Exports, however, zoomed nearly three times in April-July FY’22 compared with April-July, FY’20. Will this trend continue?
Exports are inversely proportional to domestic demand. As we continue to see a strong recovery in domestic demand, we expect lower levels of exports in the coming months.
Do you get better realisation from exports?
It is evident from recent export data that exports trend higher only when domestic demand falls, which is what we saw happen during both the waves in India. So, although international prices have been consistently higher than domestic prices for more than a year, the high level of exports in the last quarter was a function of demand rather than prices.
What’s your view on domestic steel prices? Is it going to go up going forward? What are the factors that will lead to this movement?
Historically, Indian prices have followed import price parity. However, for the past several months, Indian prices are at a considerable (>20%) discount compared to international prices. Domestic prices will be supported by several factors in the coming months: firstly, the domestic steel prices are at a huge discount as compared to global prices; secondly, improving domestic demand, which we’re already seeing for the past couple of weeks; and thirdly, greater demand and supply balance, primarily created by expected production cuts by China in the second half.
How are the Chinese decisions to prune domestic production and disincentivise exports going to help the Indian steel industry?
The changes are certainly positive for the Indian steel industry but they will also help to keep global demand and supply in a more balanced state.
Which are the lucrative destinations for Indian steel firms? Are these markets traditional or emerging? What kind of products are in demand in these markets?

_STUDY QUESTIONS_
(1) List the three factors that, according to the text on Indian steel, will support domestic prices in the coming months.
(2) What have Indian prices historically followed, as stated in the text on Indian steel?

_INPUT DATA_

Relaxed structures from a DFT study of an O vacancy holding one H in amorphous In-Ga-Zn oxide (In:Ga:Zn = 1:1:2)

They can include metastable forms and reference structures, such as a clean host or a free molecule. Learned potentials proposed many of the starting structures, and made any amorphous part.

A periodic cell (Ga18HIn18O89Zn36, charge +1), relaxed in r2SCAN:
162
Lattice="12.9094 0 0 0 12.9094 0 0 0 12.9094" pbc="T T T"
O 6.093 5.974 0.026
Ga 9.521 0.103 0.065
O 7.473 8.889 0.058
Ga 7.559 2.695 0.18
O 4.269 3.544 0.21
Ga 9.264 8.423 0.263
O 2.818 10.353 0.296
O 6.455 1.28 0.406
O 2.6 7.17 0.473
Zn 3.915 11.859 0.54
O 0.248 4.851 0.56
Ga 3.593 8.737 0.588
In 11.05 5.586 0.666
O 0.844 0.168 0.775
O 9.261 6.696 0.838
O 5.845 11.614 0.821
Ga 12.049 8.96 1.006
Zn 7.601 5.854 1.152
Zn 12.342 11.883 1.204
O 3.606 0.732 1.297
Zn 6.4 9.836 1.378
O 10.308 9.286 1.518
In 0.909 6.719 1.584
O 9.102 12.268 1.646
O 10.899 3.728 1.709
O 7.642 3.855 1.661
O 4.827 8.82 1.918
Zn 5.277 1.42 2.018
In 3.222 4.054 1.964
Ga 1.915 0.873 2.059
O 1.606 2.686 2.126
O 0.57 8.733 2.098
Zn 7.224 12.34 2.098
In 12.864 3.915 2.535
O 11.948 6.286 2.533
Zn 9.355 3.931 2.734
O 1.732 5.295 2.901
O 4.477 5.514 2.902
O 7.425 10.47 2.941
Zn 6.126 4.428 2.98
O 7.016 6.379 2.97
In 9.551 10.565 3.009
O 11.91 11.135 2.966
O 4.604 2.888 3.095
O 6.6 0.795 3.278
In 5.173 7.408 3.368
O 2.014 0.083 3.693
Zn 8.525 7.18 3.74
Zn 0.154 9.624 3.729
O 12.12 1.294 3.897
O 9.453 5.481 4.162
O 9.134 2.67 4.304
O 9.457 8.712 4.308
Ga 11.61 12.449 4.261
Zn 2.962 5.629 4.362
Ga 7.518 1.779 4.472
O 12.285 4.26 4.543
In 11.55 6.268 4.541
O 9.854 12.026 4.502
Zn 6.453 10.286 4.597
Zn 3.017 11.658 4.653
O 6.586 3.472 4.761
O 1.633 10.255 4.775
Zn 0.974 1.088 4.908
O 6.073 8.426 4.933
O 4.938 11.484 4.938
Ga 4.658 2.974 4.971
O 3.505 7.36 4.954
In 11.117 2.692 5.05
O 12.875 8.054 5.087
Zn 8.255 4.379 5.253
O 3.397 4.173 5.449
Zn 1.97 8.435 5.434
Ga 5.581 0.039 5.846
O 7.362 0.636 5.909
O 12.54 12.375 5.861
O 4.6 1.542 6.048
Ga 8.962 9.009 6.065
O 7.824 10.492 6.131
Zn 8.809 12.25 6.069
O 1.37 2.081 6.393
Zn 0.92 11.037 6.449
O 11.099 6.433 6.595
In 4.86 8.038 6.561
O 2.64 12.01 6.75
O 8.256 7.467 6.827
Zn 2.24 3.689 6.9
O 10.93 2.194 7.012
O 8.932 4.359 7.039
O 3.076 9.23 6.984
In 12.185 8.192 7.137
O 10.485 9.372 7.068
Zn 11.587 0.356 7.333
Ga 9.46 6.142 7.303
Zn 2.037 0.787 7.6
Ga 3.943 10.925 7.552
O 5.431 12.221 7.605
O 9.791 12.589 7.702
O 5.726 6.542 7.778
O 0.985 7.238 7.827
O 5.413 9.602 7.938
Zn 6.89 10.83 7.86

N 1.585 7.73 10.159
N 4.462 7.704 10.172
N 0.167 10.174 10.166
N 4.462 15.448 10.172
N 1.585 15.474 10.159
N 1.467 4.974 10.292
N 1.467 12.718 10.292
Si 5.582 4.106 10.604
Si 5.582 11.85 10.604
Si 1.6 1.611 10.69
Si 1.6 9.356 10.69
Si 1.617 6.413 11.242
Si 1.617 14.157 11.242
Si 4.442 7.4 11.845
Si 4.442 15.145 11.845
N 3.018 6.502 12.241
N 3.018 14.246 12.241
N 5.298 3.872 12.336
N 0.223 6.506 12.264
N 5.298 11.616 12.336
N 0.223 14.25 12.264
N 1.53 1.687 12.411
N 1.53 9.431 12.411
N 4.337 1.158 12.716
N 4.337 8.902 12.716
Si 5.612 2.301 12.987
Si 5.612 10.045 12.987
Si 5.612 5.221 13.371
Si 5.612 12.966 13.371
Si 2.806 1.349 13.537
Si 2.806 9.093 13.537
Si 2.806 6.173 13.921
Si 2.806 13.917 13.921
N 1.53 5.03 14.191
N 1.53 12.774 14.191
N 4.337 5.559 14.496
N 4.337 13.303 14.496
N 2.491 0 14.572
N 2.491 7.744 14.572
N 3.025 2.628 14.694
N 0.218 2.664 14.673
N 0.218 10.409 14.673
N 3.025 10.372 14.694
Si 1.64 3.558 15.108
Si 1.64 11.303 15.108
Si 4.447 2.557 15.686
Si 4.447 10.301 15.686
Si 4.447 5.501 16.229
Si 4.447 13.245 16.229
Si 2.806 0.222 16.258
Si 2.806 7.966 16.258
N 4.337 1.028 16.502
N 4.337 8.772 16.502
N 1.644 3.872 16.807
N 4.45 3.872 16.807
N 0.218 6.324 16.828
N 3.025 6.324 16.786
N 1.644 11.616 16.807
N 4.45 11.616 16.807
N 0.218 14.068 16.828
N 3.025 14.068 16.786
N 1.53 1.028 17.112
N 1.53 8.772 17.112
Si 5.612 0.222 17.357
Si 1.64 5.501 17.385
Si 5.612 7.966 17.357
Si 1.64 13.245 17.385
Si 1.64 2.557 17.928
Si 1.64 10.301 17.928
Si 4.447 3.558 18.507
Si 4.447 11.303 18.507
N 0.218 2.628 18.92
N 3.025 2.664 18.941
N 0.218 10.372 18.92
N 3.025 10.409 18.941
N 5.298 0 19.043
N 5.298 7.744 19.043
N 1.53 5.559 19.118
N 1.53 13.303 19.118
N 4.337 5.03 19.423
N 4.337 12.774 19.423
Si 5.612 6.173 19.694
Si 5.612 13.917 19.694
Si 5.612 1.349 20.078
Si 5.612 9.093 20.078
Si 2.806 5.221 20.243
Si 2.806 12.966 20.243
Si 2.806 2.301 20.627
Si 2.806 10.045 20.627
N 1.53 1.158 20.898
N 1.53 8.902 20.898
N 4.348 1.728 21.198
N 4.329 9.409 21.189
N 2.498 3.882 21.302
N 2.506 11.625 21.29
N 0.218 6.52 21.38
N 3.044 6.496 21.401
N 0.24 14.246 21.375
N 3.029 14.237 21.395
Si 1.646 7.405 21.79
Si 1.647 15.175 21.827
Si 4.457 6.442 22.417
Si 4.46 14.155 22.367
Si 4.453 1.669 22.931
Si 4.429 9.399 22.919
Si 2.817 4.113 22.999
Si 2.795 11.867 22.989
N 4.348 4.932 23.277
N 4.315 12.689 23.315
N 4.472 0.021 23.396
N 3.003 10.205 23.442
N 1.649 0.009 23.518
N 3.016 2.466 23.515
N 1.63 7.724 23.468
N 4.451 7.771 23.539
N 0.172 10.276 23.476
N 0.216 2.493 23.584
N 1.582 4.922 23.927
Si 1.579 9.386 23.897
N 1.535 12.633 23.91
Si 1.632 1.636 24.116
Si 0.017 4.14 24.17
Si 5.588 11.865 24.226
Si 1.616 6.481 24.707
Si 1.626 14.181 24.693
Si 4.482 15.138 25.051
Si 4.486 7.439 25.25
N 1.49 9.375 25.59
N 0.203 14.296 25.593
N 0.197 6.498 25.656
N 2.983 14.514 25.709
N 5.294 3.847 25.836
N 2.904 6.91 25.839
N 4.249 1.12 25.899
N 1.471 1.6 25.92
N 5.29 11.552 25.93
N 4.339 8.916 26.217
Si 5.439 2.231 26.344
Si 0.119 9.981 26.399
Si 2.645 8.585 26.529
Si 2.751 0.568 26.614
Ge 5.536 5.233 27.175
Y 5.152 13.252 27.397
Y 2.866 6.188 28.316
Ge 2.305 12.718 28.448
Ge 1.381 9.146 28.516
Ge 4.487 2.026 28.612
Y 1.649 2.513 28.59
Y 4.085 10.159 28.721
Ge 2.695 15.291 29.014
Ge 4.903 7.668 30.067
Ge 0.529 11.887 30.176
Ge 3.375 4.038 30.331
Y 4.591 1.25 31.266
Y 0.363 5.153 31.292
Y 1.72 9.006 31.333
Y 3.261 12.878 31.262
Ge 1.755 2.344 31.536
Ge 3.118 6.328 31.507
Ge 0.416 14.116 31.47
Ge 4.508 10.06 31.558
Y 1.791 0.168 33.495
Ge 0.252 2.965 33.496
Y 3.194 4.04 33.495
Ge 1.655 6.837 33.496
Y 4.597 7.912 33.495
Ge 3.058 10.709 33.496
Y 0.387 11.785 33.495
Ge 4.462 14.582 33.496
Ge 1.776 2.386 35.494
Ge 3.179 6.258 35.494
Ge 4.582 10.13 35.494
Ge 0.372 14.002 35.494
Y 4.614 1.254 35.675
Y 0.404 5.126 35.675
Y 1.807 8.999 35.675
Y 3.211 12.871 35.675
Ge 3.677 3.829 37.072
Ge 5.081 7.701 37.072
Ge 0.871 11.573 37.072
Ge 2.274 15.445 37.072
Y 1.329 2.535 38.431
Y 2.733 6.407 38.431
Y 4.136 10.279 38.431
Y 5.539 14.151 38.431
Ge 4.166 1.409 38.607
Ge 5.569 5.281 38.607
Ge 1.359 9.153 38.607
Ge 2.763 13.025 38.607
Y 4.193 3.602 40.579
Y 5.596 7.474 40.579
Y 1.386 11.346 40.579
Y 2.789 15.218 40.579
Ge 5.562 0.876 40.655
Ge 1.352 4.748 40.655
Ge 2.755 8.62 40.655
Ge 4.159 12.492 40.655

The strained slab of Cmcm Y3Ge4(001) alone (32 Ge and 24 Y atoms), relaxed in r2SCAN+rVV10:
56
Lattice="5.6136 0 0 0 15.4883 0 0 0 25.6" pbc="T T F"
Ge 4.361 1.012 6.575
Ge 0.152 4.884 6.574
Ge 1.556 8.755 6.572
Ge 2.96 12.629 6.574
Y 1.443 2.166 7.079
Y 2.847 6.038 7.079
Y 4.251 9.91 7.079
Y 0.041 13.782 7.079
Ge 1.3 11.058 7.75
Ge 4.105 3.315 7.755
Ge 5.509 7.187 7.753
Ge 2.701 14.931 7.756
Y 4.574 0.939 9.701
Y 0.364 4.811 9.701
Y 1.767 8.683 9.7
Y 3.17 12.555 9.701
Ge 1.713 2.087 9.966
Ge 3.117 5.96 9.966
Ge 4.52 9.832 9.966
Ge 0.309 13.704 9.966
Ge 0.198 2.671 11.88
Y 3.14 3.746 11.879
Ge 1.601 6.543 11.88
Y 4.543 7.618 11.879
Ge 3.004 10.415 11.88
Y 0.333 11.49 11.879
Ge 4.408 14.287 11.88
Y 1.737 15.362 11.879
Ge 1.722 2.091 13.878
Ge 3.125 5.963 13.878
Ge 4.528 9.835 13.878
Ge 0.318 13.707 13.878
Y 4.56 0.96 14.059
Y 0.35 4.832 14.059
Y 1.753 8.704 14.059
Y 3.157 12.576 14.059
Ge 3.623 3.534 15.456
Ge 5.027 7.406 15.456
Ge 0.817 11.278 15.456
Ge 2.22 15.15 15.456
Y 1.275 2.24 16.815
Y 2.679 6.112 16.815
Y 4.082 9.984 16.815
Y 5.485 13.856 16.815
Ge 4.112 1.114 16.991
Ge 5.515 4.986 16.991
Ge 1.305 8.858 16.991
Ge 2.709 12.731 16.991
Ge 5.508 0.581 19.039
Y 4.139 3.307 18.963
Ge 1.298 4.453 19.039
Y 5.542 7.179 18.963
Ge 2.701 8.325 19.039
Y 1.332 11.051 18.963
Ge 4.104 12.198 19.039
Y 2.735 14.923 18.963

_ANSWERS BY TASK_
(1)
- Domestic steel prices are at a huge discount as compared to global prices.
- Domestic demand is improving, which has already been seen for the past couple of weeks.
- There will be greater demand and supply balance, primarily created by expected production cuts by China in the second half.

(2) Import price parity.